Originally uploaded at SSRN.


The U.S. Court of Appeals for the Federal Circuit, in its continuing effort to develop a patent claim construction jurisprudence that yields predictable results, has turned to dictionaries, encyclopedias, and similar sources with increasing frequency. This paper explores, from both an empirical and a normative perspective, the Federal Circuit's effort to shift claim construction to a dictionary-based approach. In the empirical part, we present data showing that the Federal Circuit has, since its own in banc Markman decision in April 1995, used reference works such as dictionaries to construe claim terms with steadily increasing frequency. In addition, and contrary to what one might predict from some of the court's earlier statements justifying reliance on dictionaries in claim construction, the Federal Circuit has relied on general purpose English language dictionaries more than twice as often as it has relied on more technical or specialized reference works. Indeed, the claim construction reference work the Federal Circuit has cited most often is Webster's Third New International Dictionary, which by itself accounts for 25% of all such citations and 36% of all citations to general purpose English language dictionaries and similar sources.
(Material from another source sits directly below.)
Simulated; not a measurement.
{"material": "P6₃/mmc MoSe₂(0001) on P-4m2 AlInAs₂(112) [zincblende (110)]", "family": "junctions of semiconductors and insulators", "design": {"substrate": "AlInAs2", "film": "MoSe2", "fit": 1}, "method": "One abrupt interface between two stoichiometric slabs in vacuum, at 0 K, with the film strained to the substrate. Indices are on the axes of each space group's standard setting. Each crystal was relaxed beforehand in r²SCAN+rVV10 in VASP. The learned potential PET-MAD ranked its faces and endings, and with D3 chose the arrangement, and but for magnetic metals and some other magnets set the film's thinning and inner displacements and each slab's far face, which DFT holds as they are. r²SCAN+rVV10 in our DFT code (PAW, 480 eV, dipole correction) relaxed up to 6 Å on each side of the interface, and the same atoms of each slab alone, for up to three pairs of endings. The values are those of the pair with the highest work of separation less the cost of its two cuts, which is the potential's less what the bare slabs gain in DFT. Band edges are those of the unstrained bulk crystals in HSE06, plus any spin–orbit shift from r²SCAN in VASP, lined up by the atoms' potentials in each slab's middle, and followed to the interface along any field there.", "check_against_measurements": {"summary": "The valence offsets were compared with published measurements on 103 pairs, whatever face was measured, and the conduction offsets on 40, many of them derived from measured gaps. They were 0.91 and 0.93 eV off (root mean square). Half of the valence offsets were within 0.38 eV, but 19 missed by over 1 eV, and the worst by 3.9 eV. Sorted afterwards, those with a face that is said to be made neutral by a partly filled plane, or with a warning of a field, did no better than predicting no change, and those with a gap of over 6 eV were about 1.2 eV off. The work and the dipole are unchecked. About a fifth of the library was added after this comparison: most of its magnets, ordered alloys and semimetals, every crystal of over 24 atoms, and those with Pr, Nd or a noble gas.", "properties": {"valence offset": {"bar": "missed, with a mean error in a change of 0.92 eV, against a bar of 0.35 and 1.76 for predicting no change", "least_change_taken_as_resolved": "0.95 eV"}, "conduction offset": {"bar": "missed, with a mean error in a change of 0.70 eV, against a bar of 0.35 and 1.42 for predicting no change", "least_change_taken_as_resolved": "0.95 eV"}}}, "warnings": ["AlInAs₂ is a small ordered cell, which stands for a crystal whose mixed atoms are usually disordered. Its gap and band edges may differ from a random one's by a few tenths of an eV.", "Nothing tests how far the two crystals would react in time, or whether this interface could be grown. Other faces, endings or oxygen contents can give very different values."], "substrate": {"formula": "AlInAs2", "space_group": "P-4m2", "lattice_lengths_A": [4.14, 4.14, 5.898], "face": "(112)", "cells_in_the_ending": 1, "outer_planes_before_relaxing": "AlInAs₂, AlInAs₂ at 2.2 Å", "on_the_relaxed_bare_face": "each element's outermost atom lies at a depth of 0.0 Å for As, 0.7 Å for In and 0.8 Å for Al", "hse06_gap_eV": 1.4, "r2scan_rvv10_gap_without_spin_orbit_coupling_eV": 1.22, "spin_orbit_coupling_included": true, "bare_ionisation_energy_eV": 5.35, "bare_electron_affinity_eV": 3.95}, "film": {"formula": "MoSe2", "space_group": "P6_3/mmc", "lattice_lengths_A": [3.31, 3.31, 13.126], "face": "(0001)", "cells_in_the_ending": 1, "outer_planes_before_relaxing": "Se, Mo at 1.7 Å", "on_the_relaxed_bare_face": "each element's outermost atom lies at a depth of 0.0 Å for Se and 1.6 Å for Mo", "note": "The lattice lengths are the unstrained crystal's, and the bare levels the strained film's.", "hse06_gap_eV": 1.4, "r2scan_rvv10_gap_without_spin_orbit_coupling_eV": 1.0, "spin_orbit_coupling_included": true, "bare_ionisation_energy_eV": 5.45, "bare_electron_affinity_eV": 4.05}, "fit": "10 cells of MoSe₂(0001) on 2 of AlInAs₂(112), with [1-100] along [1-10], in 97.3 Å² and 208 atoms; the film is strained by +2.1% and +0.4% in the plane and −0.4% along its normal", "values": {"valence_offset_eV": -0.08, "conduction_offset_eV": -0.07, "work_of_separation_J_per_m2": 0.26, "shortest_distance_across_A": 3.47, "interface_dipole_eV": 0.02, "alignment": "between types I and II, as the two conduction edges are nearly level"}, "standard_errors": {}, "definitions": {"valence_offset_eV": "The film's valence edge less the substrate's.", "conduction_offset_eV": "The film's conduction edge less the substrate's.", "work_of_separation_J_per_m2": "The energy to part the interface into two relaxed slabs, with the film still strained.", "shortest_distance_across_A": "The shortest distance between an atom of the substrate and one of the film.", "interface_dipole_eV": "How far joining raises the film's levels against the substrate's, from where a common vacuum level puts them."}, "search": ["the learned potential PET-MAD, with D3's dispersion, relaxed 32 placings, and has a work of separation of 0.26 J/m² for this one", "AlInAs₂ ends, before relaxing and in one cell of its face, in AlInAs₂, AlInAs₂ at 2.2 Å", "MoSe₂ ends, before relaxing and in one cell of its face, in Se, Mo at 1.7 Å", "AlInAs₂'s indices are on its ordered cell's axes, and its (112) is the (110) face of its parent zincblende"], "other_endings": [], "bonding": "shortest distance across 3.47 Å (Se–As, the film's atom first); contacts within 1.17 times their covalent radii and 0.7 Å of both atoms' shortest: none", "structure": {"cell_A": [[5.855, 0.0, 0.0], [0.0, 16.621, 0.0], [0.0, 0.0, 60.48]], "symbols": "As In Al As As In Al As As In Al As As In Al As As In Al As As In Al As As In Al As As In Al As As In Al As As In Al As As In Al As As In Al As As In Al As As In Al As As In Al As As In Al As As In Al As As In Al As As In Al As As In Al As As In Al As As In Al As Se Mo Se Se Mo Se Se Mo Se Se Mo Se Se Mo Se Se Mo Se Se Mo Se Se Mo Se Se Mo Se Se Mo Se Se Mo Se Se Mo Se Se Mo Se Se Mo Se Se Mo Se Se Mo Se Se Mo Se Se Mo Se Se Mo Se Se Mo Se Se Mo Se Se Mo Se Se Mo Se Se Mo Se Se Mo Se Se Mo Se Se Mo Se Se Mo Se Se Mo Se Se Mo Se Se Mo Se Se Mo Se Se Mo Se Se Mo Se Se Mo Se Se Mo Se Se Mo Se Se Mo Se Se Mo Se Se Mo Se", "substrate_atoms": 88, "positions_from_the_learned_potential_A": [[4.31, 1.82, 6.58], [5.43, 4.05, 7.35], [5.42, 8.14, 7.39], [4.11, 6.2, 6.76], [1.46, 8.08, 8.91], [2.95, 1.93, 8.86], [2.93, 6.1, 8.91], [1.48, 4.1, 9.1], [4.37, 6.02, 10.95], [5.83, 8.2, 11.08], [5.84, 4.03, 11.08], [4.35, 2.05, 11.12], [1.46, 3.96, 13.04], [2.93, 6.12, 13.13], [2.93, 1.97, 13.13], [1.46, 8.29, 13.22], [4.39, 1.9, 15.12], [5.85, 4.06, 15.21], [0.0, 8.22, 15.21], [4.39, 6.23, 15.3], [1.46, 8.14, 17.2], [2.93, 2.0, 17.29], [2.93, 6.16, 17.29], [1.46, 4.17, 17.38], [4.39, 6.08, 19.28], [0.0, 8.25, 19.36], [5.85, 4.09, 19.36], [4.39, 2.11, 19.45], [1.46, 4.02, 21.35], [2.93, 6.19, 21.44], [2.93, 2.03, 21.44], [1.46, 0.04, 21.53], [4.36, 1.94, 23.45], [5.84, 4.11, 23.5], [5.85, 8.28, 23.5], [4.38, 6.29, 23.62], [1.49, 8.2, 25.49], [2.95, 2.04, 25.69], [2.94, 6.21, 25.64], [1.49, 4.22, 25.66], [4.13, 6.1, 27.8], [5.45, 16.56, 27.31], [5.47, 4.17, 27.19], [4.31, 2.19, 27.94], [4.31, 10.13, 6.58], [5.43, 12.36, 7.35], [5.42, 16.45, 7.39], [4.11, 14.51, 6.76], [1.46, 16.39, 8.91], [2.95, 10.24, 8.86], [2.93, 14.41, 8.91], [1.48, 12.41, 9.1], [4.37, 14.33, 10.95], [5.83, 16.51, 11.08], [5.84, 12.34, 11.08], [4.35, 10.36, 11.12], [1.46, 12.27, 13.04], [2.93, 14.44, 13.13], [2.93, 10.28, 13.13], [1.46, 16.6, 13.22], [4.39, 10.21, 15.12], [5.85, 12.37, 15.21], [0.0, 16.53, 15.21], [4.39, 14.54, 15.3], [1.46, 16.45, 17.2], [2.93, 10.31, 17.29], [2.93, 14.47, 17.29], [1.46, 12.48, 17.38], [4.39, 14.39, 19.28], [0.0, 16.56, 19.36], [5.85, 12.4, 19.36], [4.39, 10.42, 19.45], [1.46, 12.33, 21.35], [2.93, 14.5, 21.44], [2.93, 10.34, 21.44], [1.46, 8.35, 21.53], [4.36, 10.26, 23.45], [5.84, 12.42, 23.5], [5.85, 16.59, 23.51], [4.38, 14.6, 23.62], [1.47, 16.5, 25.51], [2.96, 10.37, 25.69], [2.94, 14.52, 25.65], [1.48, 12.53, 25.67], [4.12, 14.38, 27.79], [5.47, 8.25, 27.27], [5.47, 12.47, 27.2], [4.31, 10.47, 27.95], [4.84, 8.18, 53.9], [5.82, 6.52, 52.26], [4.84, 8.18, 50.62], [5.83, 6.52, 47.35], [4.85, 8.18, 45.7], [5.83, 6.52, 44.06], [4.84, 8.18, 40.82], [5.83, 6.52, 39.17], [4.85, 8.18, 37.52], [5.83, 6.53, 34.29], [4.85, 8.19, 32.65], [5.84, 6.53, 31.01], [4.84, 11.51, 53.9], [5.82, 9.84, 52.26], [4.84, 11.5, 50.62], [5.83, 9.84, 47.35], [4.85, 11.5, 45.7], [5.83, 9.84, 44.06], [4.84, 11.5, 40.82], [5.83, 9.84, 39.17], [4.85, 11.5, 37.52], [5.82, 9.85, 34.29], [4.84, 11.51, 32.66], [5.84, 9.85, 31.03], [1.91, 9.84, 53.9], [2.89, 8.18, 52.26], [1.91, 9.84, 50.62], [2.9, 8.18, 47.35], [1.92, 9.84, 45.7], [2.9, 8.18, 44.06], [1.92, 9.84, 40.82], [2.9, 8.18, 39.17], [1.92, 9.84, 37.52], [2.9, 8.19, 34.29], [1.92, 9.85, 32.66], [2.9, 8.19, 31.0], [4.84, 14.83, 53.9], [5.82, 13.17, 52.26], [4.84, 14.83, 50.62], [5.83, 13.16, 47.35], [4.85, 14.83, 45.7], [5.83, 13.17, 44.06], [4.84, 14.83, 40.82], [5.83, 13.16, 39.17], [4.85, 14.83, 37.52], [5.81, 13.17, 34.3], [4.83, 14.84, 32.66], [5.82, 13.17, 31.02], [1.91, 13.17, 53.9], [2.89, 11.5, 52.26], [1.91, 13.17, 50.62], [2.9, 11.5, 47.35], [1.92, 13.16, 45.7], [2.9, 11.5, 44.06], [1.92, 13.17, 40.82], [2.9, 11.5, 39.17], [1.92, 13.16, 37.52], [2.9, 11.51, 34.3], [1.9, 13.18, 32.68], [2.88, 11.53, 31.03], [4.84, 1.53, 53.9], [5.82, 16.49, 52.26], [4.84, 1.53, 50.62], [5.83, 16.49, 47.35], [4.85, 1.53, 45.7], [5.83, 16.49, 44.06], [4.84, 1.53, 40.82], [5.83, 16.49, 39.17], [4.85, 1.53, 37.52], [5.8, 16.5, 34.31], [4.83, 1.54, 32.66], [5.82, 16.5, 31.02], [1.91, 16.49, 53.9], [2.89, 14.83, 52.26], [1.91, 16.49, 50.62], [2.9, 14.83, 47.35], [1.92, 16.49, 45.7], [2.9, 14.83, 44.06], [1.92, 16.49, 40.82], [2.9, 14.83, 39.17], [1.92, 16.49, 37.52], [2.89, 14.84, 34.31], [1.9, 16.5, 32.69], [2.87, 14.85, 31.05], [4.84, 4.86, 53.9], [5.82, 3.19, 52.26], [4.84, 4.86, 50.62], [5.83, 3.19, 47.35], [4.85, 4.85, 45.7], [5.83, 3.19, 44.06], [4.84, 4.85, 40.82], [5.83, 3.19, 39.17], [4.85, 4.85, 37.52], [5.81, 3.21, 34.3], [4.84, 4.87, 32.65], [5.83, 3.2, 31.03], [1.91, 3.19, 53.9], [2.89, 1.53, 52.26], [1.91, 3.19, 50.62], [2.9, 1.53, 47.35], [1.92, 3.19, 45.7], [2.9, 1.53, 44.06], [1.92, 3.19, 40.82], [2.9, 1.53, 39.17], [1.92, 3.19, 37.52], [2.89, 1.54, 34.31], [1.91, 3.2, 32.68], [2.87, 1.53, 31.05], [1.91, 6.52, 53.9], [2.89, 4.86, 52.26], [1.91, 6.52, 50.62], [2.9, 4.85, 47.35], [1.92, 6.52, 45.7], [2.9, 4.85, 44.06], [1.92, 6.52, 40.82], [2.9, 4.85, 39.17], [1.92, 6.52, 37.52], [2.9, 4.87, 34.3], [1.92, 6.53, 32.65], [2.89, 4.85, 31.02]], "relaxed_positions_A": [[4.31, 1.82, 6.58], [5.43, 4.05, 7.35], [5.42, 8.14, 7.39], [4.11, 6.2, 6.76], [1.46, 8.08, 8.91], [2.95, 1.93, 8.86], [2.93, 6.1, 8.91], [1.48, 4.1, 9.1], [4.37, 6.02, 10.95], [5.83, 8.2, 11.08], [5.84, 4.03, 11.08], [4.35, 2.05, 11.12], [1.46, 3.96, 13.04], [2.93, 6.12, 13.13], [2.93, 1.97, 13.13], [1.46, 8.29, 13.22], [4.39, 1.9, 15.12], [5.85, 4.06, 15.21], [0.0, 8.22, 15.21], [4.39, 6.23, 15.3], [1.46, 8.14, 17.2], [2.93, 2.0, 17.29], [2.93, 6.16, 17.29], [1.46, 4.17, 17.38], [4.39, 6.08, 19.28], [0.0, 8.25, 19.36], [5.85, 4.09, 19.36], [4.39, 2.11, 19.45], [1.46, 4.02, 21.35], [2.93, 6.19, 21.44], [2.93, 2.03, 21.44], [1.46, 0.04, 21.53], [4.35, 1.94, 23.46], [5.83, 4.1, 23.49], [5.85, 8.28, 23.5], [4.39, 6.29, 23.61], [1.48, 8.19, 25.48], [2.95, 2.03, 25.7], [2.95, 6.21, 25.64], [1.49, 4.22, 25.65], [4.11, 6.09, 27.81], [5.46, 16.56, 27.34], [5.44, 4.17, 27.16], [4.32, 2.19, 27.95], [4.31, 10.13, 6.58], [5.43, 12.36, 7.35], [5.42, 16.45, 7.39], [4.11, 14.51, 6.76], [1.46, 16.39, 8.91], [2.95, 10.24, 8.86], [2.93, 14.41, 8.91], [1.48, 12.41, 9.1], [4.37, 14.33, 10.95], [5.83, 16.51, 11.08], [5.84, 12.34, 11.08], [4.35, 10.36, 11.12], [1.46, 12.27, 13.04], [2.93, 14.44, 13.13], [2.93, 10.28, 13.13], [1.46, 16.6, 13.22], [4.39, 10.21, 15.12], [5.85, 12.37, 15.21], [0.0, 16.53, 15.21], [4.39, 14.54, 15.3], [1.46, 16.45, 17.2], [2.93, 10.31, 17.29], [2.93, 14.47, 17.29], [1.46, 12.48, 17.38], [4.39, 14.39, 19.28], [0.0, 16.56, 19.36], [5.85, 12.4, 19.36], [4.39, 10.42, 19.45], [1.46, 12.33, 21.35], [2.93, 14.5, 21.44], [2.93, 10.34, 21.44], [1.46, 8.35, 21.53], [4.36, 10.25, 23.45], [5.83, 12.41, 23.5], [5.85, 16.59, 23.51], [4.38, 14.6, 23.61], [1.46, 16.5, 25.51], [2.96, 10.36, 25.7], [2.94, 14.52, 25.64], [1.48, 12.53, 25.66], [4.11, 14.38, 27.8], [5.47, 8.24, 27.28], [5.44, 12.46, 27.17], [4.32, 10.47, 27.96], [4.82, 8.19, 53.91], [5.8, 6.53, 52.26], [4.82, 8.19, 50.63], [5.81, 6.52, 47.36], [4.83, 8.19, 45.71], [5.81, 6.53, 44.07], [4.83, 8.19, 40.83], [5.81, 6.53, 39.18], [4.83, 8.19, 37.53], [5.83, 6.53, 34.3], [4.85, 8.19, 32.66], [5.84, 6.53, 31.02], [4.82, 11.51, 53.91], [5.8, 9.85, 52.26], [4.82, 11.51, 50.63], [5.81, 9.85, 47.36], [4.83, 11.51, 45.71], [5.81, 9.85, 44.07], [4.83, 11.51, 40.83], [5.81, 9.85, 39.18], [4.83, 11.51, 37.53], [5.83, 9.85, 34.31], [4.84, 11.51, 32.66], [5.84, 9.85, 31.03], [1.9, 9.85, 53.91], [2.88, 8.19, 52.26], [1.9, 9.85, 50.63], [2.88, 8.19, 47.36], [1.9, 9.85, 45.71], [2.88, 8.19, 44.07], [1.9, 9.85, 40.83], [2.88, 8.19, 39.18], [1.9, 9.85, 37.53], [2.91, 8.19, 34.31], [1.93, 9.85, 32.67], [2.9, 8.19, 31.02], [4.82, 14.84, 53.91], [5.8, 13.18, 52.26], [4.82, 14.84, 50.63], [5.81, 13.17, 47.36], [4.83, 14.84, 45.71], [5.81, 13.17, 44.07], [4.83, 14.84, 40.83], [5.81, 13.17, 39.18], [4.83, 14.84, 37.53], [5.81, 13.18, 34.31], [4.83, 14.84, 32.66], [5.83, 13.17, 31.02], [1.9, 13.18, 53.91], [2.88, 11.51, 52.26], [1.9, 13.17, 50.63], [2.88, 11.51, 47.36], [1.9, 13.17, 45.71], [2.88, 11.51, 44.07], [1.9, 13.17, 40.83], [2.88, 11.51, 39.18], [1.9, 13.17, 37.53], [2.9, 11.51, 34.32], [1.91, 13.18, 32.69], [2.89, 11.53, 31.03], [4.82, 1.54, 53.91], [5.8, 16.5, 52.26], [4.82, 1.54, 50.63], [5.81, 16.5, 47.36], [4.83, 1.54, 45.71], [5.81, 16.5, 44.07], [4.83, 1.54, 40.83], [5.81, 16.5, 39.18], [4.83, 1.54, 37.53], [5.8, 16.5, 34.31], [4.83, 1.54, 32.66], [5.82, 16.5, 31.02], [1.9, 16.5, 53.91], [2.88, 14.84, 52.26], [1.9, 16.5, 50.63], [2.88, 14.83, 47.36], [1.9, 16.5, 45.71], [2.88, 14.84, 44.07], [1.9, 16.5, 40.83], [2.88, 14.84, 39.18], [1.9, 16.5, 37.53], [2.89, 14.84, 34.33], [1.9, 16.5, 32.69], [2.87, 14.85, 31.05], [4.82, 4.87, 53.91], [5.8, 3.2, 52.26], [4.82, 4.86, 50.63], [5.81, 3.2, 47.36], [4.83, 4.86, 45.71], [5.81, 3.2, 44.07], [4.83, 4.86, 40.83], [5.81, 3.2, 39.18], [4.83, 4.86, 37.53], [5.81, 3.21, 34.31], [4.84, 4.87, 32.66], [5.83, 3.21, 31.03], [1.9, 3.2, 53.91], [2.88, 1.54, 52.26], [1.9, 3.2, 50.63], [2.88, 1.54, 47.36], [1.9, 3.2, 45.71], [2.88, 1.54, 44.07], [1.9, 3.2, 40.83], [2.88, 1.54, 39.18], [1.9, 3.2, 37.53], [2.9, 1.54, 34.33], [1.92, 3.2, 32.68], [2.87, 1.53, 31.04], [1.9, 6.53, 53.91], [2.88, 4.86, 52.26], [1.9, 6.53, 50.63], [2.88, 4.86, 47.36], [1.9, 6.53, 45.71], [2.88, 4.86, 44.07], [1.9, 6.53, 40.83], [2.88, 4.86, 39.18], [1.9, 6.53, 37.53], [2.9, 4.87, 34.31], [1.93, 6.53, 32.67], [2.89, 4.85, 31.03]], "largest_force_eV_per_A": 0.015}, "run_times": ["structure search with the learned potential PET-MAD and D3 (208 atoms): 317 s on 16 vCPUs (AMD EPYC).", "r²SCAN+rVV10 potentials and edges of a bulk crystal in our DFT code, 2 runs (4 to 6 atoms): 4 to 5 s each on 16 vCPUs (AMD EPYC).", "HSE06 band edges of a bulk crystal in our DFT code, 2 runs (4 to 6 atoms): 7 to 9 s each on 16 vCPUs (AMD EPYC).", "r²SCAN+rVV10 relaxation of a slab in our DFT code, 3 runs (88 to 208 atoms): 120 to 1,147 s each on 16 vCPUs (AMD EPYC).", "r²SCAN+rVV10 single point of a slab in our DFT code, 3 runs (88 to 208 atoms): 93 to 591 s each on 16 vCPUs (AMD EPYC, Intel Xeon)."]}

After demonstrating that the caprice with which judges currently may choose dictionaries effectively eliminates whatever neutrality and predictability gains the turn to dictionaries can offer, we show that the best route to a dictionary-based approach for settling a claim term's ordinary meaning is an explicit change to the Patent Office rules governing patent examination. Specifically, we propose that the Patent Office require that every patent applicant put her dictionary selections (general purpose and technical) on the record during examination, and that any resulting issued patent state the applicant's dictionary selections on its face. Only with such changes to Patent Office rules can the patent system hope to realize the neutrality and predictability goals that rightly animate the Federal Circuit's turn to dictionaries.